October is about to end and Brexit – now at the door – could change the games.
In a positive or a negative way?
It is a question that everyone is asking, but apparently doubts about what could or could not happen for now remains uncertain, pending the agreement between the parties.
London – considered the “Big Apple” of Europe – has a very important role and position within the art market and its success is due in particular to the English regulatory model, which sees import taxes at 5% – the lowest in the EU – and Brexit could represent another opportunity for Great Britain to be even more competitive on the global market, implementing a regulatory review closer to its competitors USA (0%) and China (3%).
European Union legislation, with its complex bureaucracy and costly administration, allegedly penalized the London market by placing it in a position of disadvantage compared to its big rivals, New York and Hong Kong.
Brexit could therefore represent an interesting opportunity for Great Britain, free from the constraints of the EU, but it could also lead to a significant weakening of the market, since the exit from the European Union will stop the funds and financing of which the United Kingdom and its many museums and galleries have benefited from, not to mention individual artists.
An example of the monumental sculpture “Angel of the North” (1994-1998) by Antony Gormley located in Gateshead, was financed exactly thanks to EU funds.
Already at the time of the referendum many internationally renowned artists such as Tacita Dean, Wolfgang Tillmans, Michael Craig-Martin, Banksy, the aforementioned Antony Gormley and many others – had taken the side in favour of staying within the European Union by actively joining to the “Remain” campaign by creating works of art, posters and slogans.
Strong concerns were also expressed by historical institutions and institutional roles – from the director of Tate Nicholas Serota to Martin Roth – director of the Victoria & Albert Museum, also worried about the consequences of the lack of European subsidies dedicated to research.

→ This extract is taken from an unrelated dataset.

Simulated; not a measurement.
{"material": "amorphous La₀.₇Si₀.₃O₁.₆₅ on monolayer MoSe₂", "family": "amorphous insulators on monolayer channels", "design": {"channel": "MoSe2", "host": "La", "guest": "Si", "share": 0.3, "nitrogen": 0}, "what": "one cell of amorphous La₀.₇Si₀.₃O₁.₆₅", "formula": "La26O61Si11", "method": "Quenched from the melt with the learned potential PET-MAD, which also gave the vibrations, and relaxed with its cell in r²SCAN (our DFT code). The gap with vibrations is from one snapshot, so its difference from the gap at rest is noisy. A gap is at Γ. It passes over one filled level for every 20 anions, and up to as many empty ones that are spread over fewer than ten atoms. The optical permittivity is from r²SCAN in VASP.", "check_against_measurements": {"summary": "This method failed its check, against 20 barriers for holes by photoemission on MoS₂ and WS₂ of one or more layers. A change of insulator was 1.31 eV off (root mean square), where 0.5 was allowed and predicting no change gives 1.28. The values were 1.0 eV off, and the worst, one each of TiO₂ and ZnO, 2.5 eV. Three changes of channel on silica were 0.95 eV off, against 0.57. Six conduction edges by internal photoemission were from 0.4 eV too low to 1.4 eV too high. These figures are from before hydrogen was tethered to the anions in the melt. The channel's gap, which the barrier for electrons subtracts, is unchecked, as are the density, the permittivity and the bonds.", "properties": {}}, "caveats": ["By our own rule, a cell is partly crystallised if its cations' strongest Bragg peak is over half a perfect crystal's. Glassy ones have 0.15 to 0.4 of it, and some lie between.", "The hybrid's gaps of these glasses can miss those of real films by about 2 eV either way. Silica's is 9.9 eV against a measured 8.9 (Afanas'ev and Stesmans, 2000)."], "quench_ps": 14.4, "partly_crystallised": false, "density_g_cm3": 5.237, "optical_permittivity_zz": 3.574, "gap_ev": {"r2scan": 4.332, "hse06": 5.407, "dielectric_dependent_pbe0": 6.411, "dielectric_dependent_pbe0_with_vibrations": 6.252}, "cations": {"La": {"anions_around": 6.962, "median_bond_angstrom": 2.51}, "Si": {"anions_around": 4.0, "median_bond_angstrom": 1.63}}, "largest_force_left_ev_angstrom": 0.051, "structure_from_learned_potential": {"lattice_angstrom": [[11.562, 0.0, 0.0], [0.0, 11.562, 0.0], [0.0, 0.0, 11.562]], "sites_fractional": [["O", 0.0943, 0.0696, 0.1426], ["La", 0.1999, 0.9412, 0.2775], ["La", 0.8663, 0.3688, 0.0975], ["O", 0.4988, 0.0478, 0.6341], ["La", 0.6877, 0.2035, 0.3026], ["La", 0.5038, 0.4972, 0.8718], ["O", 0.1146, 0.8435, 0.7044], ["O", 0.1126, 0.4, 0.7613], ["Si", 0.0591, 0.8299, 0.8339], ["O", 0.2887, 0.3324, 0.3498], ["O", 0.6326, 0.2057, 0.5047], ["O", 0.4586, 0.6777, 0.9106], ["O", 0.3008, 0.0188, 0.4515], ["O", 0.7649, 0.1746, 0.1076], ["Si", 0.0925, 0.2052, 0.1005], ["La", 0.8687, 0.9044, 0.4163], ["O", 0.1125, 0.7132, 0.8919], ["O", 0.5455, 0.5328, 0.6707], ["O", 0.3295, 0.0658, 0.1757], ["La", 0.3361, 0.3695, 0.1415], ["O", 0.2632, 0.6584, 0.3591], ["La", 0.4, 0.5178, 0.5366], ["O", 0.8879, 0.4678, 0.4736], ["O", 0.919, 0.5555, 0.0353], ["O", 0.1347, 0.7445, 0.192], ["O", 0.3737, 0.3226, 0.6312], ["O", 0.3099, 0.4817, 0.9665], ["O", 0.6842, 0.2856, 0.7737], ["O", 0.0803, 0.8913, 0.439], ["La", 0.3381, 0.7669, 0.7731], ["O", 0.7268, 0.871, 0.735], ["La", 0.8917, 0.0272, 0.0657], ["O", 0.4143, 0.6102, 0.187], ["La", 0.5394, 0.8261, 0.022], ["O", 0.6843, 0.402, 0.9674], ["O", 0.5202, 0.0597, 0.3196], ["O", 0.7556, 0.5102, 0.7715], ["Si", 0.4415, 0.0134, 0.758], ["La", 0.6963, 0.3923, 0.5713], ["O", 0.9368, 0.0348, 0.5897], ["Si", 0.1514, 0.6279, 0.267], ["La", 0.0983, 0.3779, 0.3872], ["La", 0.6426, 0.7155, 0.6339], ["O", 0.0513, 0.5935, 0.3553], ["La", 0.4199, 0.223, 0.4692], ["Si", 0.3894, 0.6942, 0.2958], ["O", 0.5015, 0.226, 0.1776], ["La", 0.9779, 0.1994, 0.7904], ["O", 0.535, 0.023, 0.0877], ["O", 0.8415, 0.0332, 0.8436], ["La", 0.6201, 0.5484, 0.2799], ["Si", 0.1643, 0.5039, 0.6826], ["O", 0.8738, 0.9015, 0.2204], ["O", 0.7617, 0.8665, 0.9732], ["O", 0.0623, 0.2012, 0.4993], ["O", 0.1633, 0.1489, 0.782], ["La", 0.9519, 0.5625, 0.8434], ["La", 0.7034, 0.0695, 0.636], ["O", 0.8582, 0.2395, 0.6061], ["Si", 0.8394, 0.594, 0.4396], ["O", 0.4539, 0.3209, 0.9601], ["O", 0.5339, 0.409, 0.4299], ["Si", 0.8089, 0.8948, 0.8428], ["O", 0.1867, 0.5197, 0.1879], ["La", 0.2566, 0.6561, 0.0287], ["O", 0.6773, 0.9065, 0.5025], ["La", 0.8457, 0.7194, 0.1269], ["La", 0.2958, 0.3004, 0.8171], ["O", 0.0683, 0.9419, 0.9166], ["La", 0.0949, 0.707, 0.5224], ["La", 0.1607, 0.0232, 0.5979], ["La", 0.5919, 0.1936, 0.9733], ["O", 0.3214, 0.8511, 0.985], ["O", 0.4254, 0.1219, 0.8466], ["O", 0.9181, 0.8008, 0.8249], ["O", 0.9912, 0.2035, 0.0009], ["La", 0.2504, 0.0287, 0.9616], ["O", 0.8594, 0.1245, 0.3996], ["O", 0.8933, 0.709, 0.5056], ["Si", 0.4654, 0.0878, 0.1923], ["O", 0.3815, 0.831, 0.2684], ["O", 0.2892, 0.5542, 0.7269], ["O", 0.0649, 0.6037, 0.6871], ["O", 0.8844, 0.3622, 0.8737], ["La", 0.4762, 0.9046, 0.4557], ["O", 0.4493, 0.7638, 0.6095], ["O", 0.4872, 0.6753, 0.3936], ["O", 0.7033, 0.5887, 0.4864], ["O", 0.8167, 0.6284, 0.3043], ["Si", 0.9302, 0.1579, 0.5166], ["O", 0.2131, 0.2392, 0.0367], ["O", 0.3107, 0.9653, 0.734], ["Si", 0.7493, 0.3886, 0.8433], ["O", 0.0481, 0.2953, 0.1977], ["O", 0.7335, 0.3851, 0.245], ["O", 0.5071, 0.909, 0.8246], ["O", 0.6547, 0.688, 0.1263], ["O", 0.1824, 0.4882, 0.5438]]}, "structure_after_r2scan": {"lattice_angstrom": [[11.813, -0.075, -0.147], [-0.075, 11.414, -0.093], [-0.147, -0.093, 11.517]], "sites_fractional": [["O", 0.0871, 0.0744, 0.1591], ["La", 0.1912, 0.9443, 0.2873], ["La", 0.8609, 0.3646, 0.1062], ["O", 0.489, 0.0675, 0.6209], ["La", 0.6886, 0.1804, 0.3019], ["La", 0.5447, 0.5445, 0.9226], ["O", 0.1351, 0.8366, 0.7097], ["O", 0.1017, 0.3993, 0.7644], ["Si", 0.0773, 0.8207, 0.8365], ["O", 0.2731, 0.3253, 0.3487], ["O", 0.6344, 0.2045, 0.4972], ["O", 0.5414, 0.7287, 0.8288], ["O", 0.2965, 0.016, 0.4549], ["O", 0.7634, 0.1678, 0.1026], ["Si", 0.0903, 0.2074, 0.1073], ["La", 0.8578, 0.8991, 0.4242], ["O", 0.1251, 0.703, 0.8973], ["O", 0.5398, 0.5176, 0.6712], ["O", 0.3238, 0.0503, 0.1685], ["La", 0.3264, 0.3742, 0.1639], ["O", 0.2596, 0.6316, 0.3579], ["La", 0.389, 0.511, 0.5405], ["O", 0.8829, 0.4558, 0.4687], ["O", 0.9066, 0.5565, 0.0391], ["O", 0.1229, 0.7465, 0.2152], ["O", 0.3611, 0.3158, 0.6189], ["O", 0.3646, 0.6004, 0.9338], ["O", 0.6812, 0.2779, 0.7787], ["O", 0.0777, 0.8902, 0.4493], ["La", 0.3416, 0.7453, 0.7756], ["O", 0.7437, 0.8607, 0.7325], ["La", 0.8927, 0.0263, 0.07], ["O", 0.4135, 0.582, 0.1991], ["La", 0.5682, 0.8565, 0.9814], ["O", 0.6908, 0.3944, 0.9739], ["O", 0.5108, 0.0489, 0.3147], ["O", 0.7544, 0.508, 0.7808], ["Si", 0.4518, 0.0466, 0.7539], ["La", 0.6867, 0.3856, 0.5779], ["O", 0.9173, 0.021, 0.5909], ["Si", 0.1446, 0.6145, 0.261], ["La", 0.0797, 0.358, 0.3999], ["La", 0.6274, 0.7039, 0.6474], ["O", 0.0491, 0.5654, 0.3428], ["La", 0.4204, 0.2147, 0.461], ["Si", 0.3828, 0.676, 0.3012], ["O", 0.4806, 0.2279, 0.187], ["La", 0.9879, 0.2027, 0.7937], ["O", 0.5285, 0.0358, 0.0815], ["O", 0.8664, 0.0271, 0.8434], ["La", 0.6068, 0.5264, 0.2911], ["Si", 0.1468, 0.5006, 0.6784], ["O", 0.8492, 0.8987, 0.2236], ["O", 0.7859, 0.8599, 0.9671], ["O", 0.0551, 0.1907, 0.5299], ["O", 0.1725, 0.15, 0.7838], ["La", 0.9559, 0.559, 0.8522], ["La", 0.698, 0.0637, 0.6535], ["O", 0.8519, 0.2317, 0.6184], ["Si", 0.831, 0.5806, 0.4342], ["O", 0.4423, 0.3617, 0.9701], ["O", 0.5199, 0.4062, 0.4267], ["Si", 0.8319, 0.8883, 0.8362], ["O", 0.1846, 0.5306, 0.1572], ["La", 0.2651, 0.7043, 0.0535], ["O", 0.6679, 0.9108, 0.5027], ["La", 0.8216, 0.7121, 0.1267], ["La", 0.3053, 0.3276, 0.8062], ["O", 0.0964, 0.9315, 0.9244], ["La", 0.0872, 0.6987, 0.5119], ["La", 0.17, 0.0183, 0.6081], ["La", 0.5749, 0.2126, 0.9746], ["O", 0.3614, 0.8581, 0.9651], ["O", 0.4137, 0.1565, 0.8384], ["O", 0.9389, 0.7959, 0.8204], ["O", 0.9914, 0.2028, 0.005], ["La", 0.2629, 0.0399, 0.9513], ["O", 0.8662, 0.1301, 0.3993], ["O", 0.8937, 0.7, 0.4878], ["Si", 0.4549, 0.085, 0.1894], ["O", 0.3615, 0.8096, 0.2626], ["O", 0.2739, 0.5417, 0.72], ["O", 0.0534, 0.6033, 0.6832], ["O", 0.8829, 0.3579, 0.8783], ["La", 0.4728, 0.8967, 0.4575], ["O", 0.4357, 0.7559, 0.6043], ["O", 0.4842, 0.6716, 0.3968], ["O", 0.7019, 0.5783, 0.4878], ["O", 0.7999, 0.6076, 0.297], ["Si", 0.9222, 0.1493, 0.5289], ["O", 0.2096, 0.2418, 0.0477], ["O", 0.3396, 0.9628, 0.7488], ["Si", 0.7505, 0.3827, 0.8473], ["O", 0.0442, 0.3028, 0.2007], ["O", 0.7182, 0.3666, 0.2466], ["O", 0.5692, 0.01, 0.8234], ["O", 0.6336, 0.6742, 0.0765], ["O", 0.1647, 0.4798, 0.5408]]}, "run_times": ["r²SCAN and HSE06 on the channel in our DFT code, 2 runs (3 to 12 atoms): 10 to 58 s each on 16 vCPUs (AMD EPYC).", "melt, quench and vibrations of the glass with PET-MAD, 6 runs (98 atoms): 1,743 to 2,119 s each on 4 vCPUs (AMD EPYC).", "r²SCAN relaxation of the glass in our DFT code, 6 runs (98 atoms): 202 to 848 s each on 16 vCPUs (AMD EPYC, Intel Xeon).", "levels of the glass in our DFT code, once with HSE06 and twice with dielectric-dependent PBE0, 6 runs (98 atoms): 207 to 514 s each on 16 vCPUs (AMD EPYC).", "melt and quench of the film with PET-MAD, 16 runs (126 atoms): 1,905 to 2,427 s each on 4 vCPUs (AMD EPYC).", "relaxation of the sheet on the film with PET-MAD and D3, 16 runs (162 atoms): 372 to 684 s each on 4 vCPUs (AMD EPYC).", "r²SCAN+rVV10 relaxation of the stack in our DFT code, 15 runs (162 atoms): 91 to 214 s each on 16 vCPUs (AMD EPYC, Intel Xeon).", "r²SCAN+rVV10 relaxation of the stack in our DFT code, with no result as it stopped with an error, 2 runs: 268 to 333 s each on 16 vCPUs (AMD EPYC)."]}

But it’s not just about funding. In addition to the disappearance of legal and economic facilities, the possible weakening of investments and the impact on the economy in general, other obstacles such as export licenses will also have to be taken into consideration.
Many of the leading players of the art-market are in fact evaluating a possible withdrawal of the works deposited in London, as Larry Gagosian, who apparently has already begun to move assets from London to the offices of Athens, Basel, Geneva and Paris.
Certainly London will no longer represent the world airport for the importation of works within the European Union and it is precisely the French capital that is preparing to take up the baton, having the second lowest European taxation with 5.5% .
Some important galleries – including White Cube, David Zwirner, Pace Gallery – are already planning to open Parisian offices and the city is ready to reap the rewards of moving capital, a situation that could therefore favour the French market.
Conversely, the galleries that have scheduled shows from November onwards have been organized in advance to bring the works to Great Britain, in order to avoid the risk of new rules on customs duties.
For now, despite the uncertainties, London continues to maintain its central role – just think of all the museums, galleries, international fairs and auction houses that have their headquarters here – and the good results obtained from the auctions just concluded and from the fair Frieze confirm it.
Regardless of favourable predictions or not, what emerges is the important repercussions on the global market implied by the United Kingdom leaving the European Union that make the close correlation between art, politics and the economy even clearer.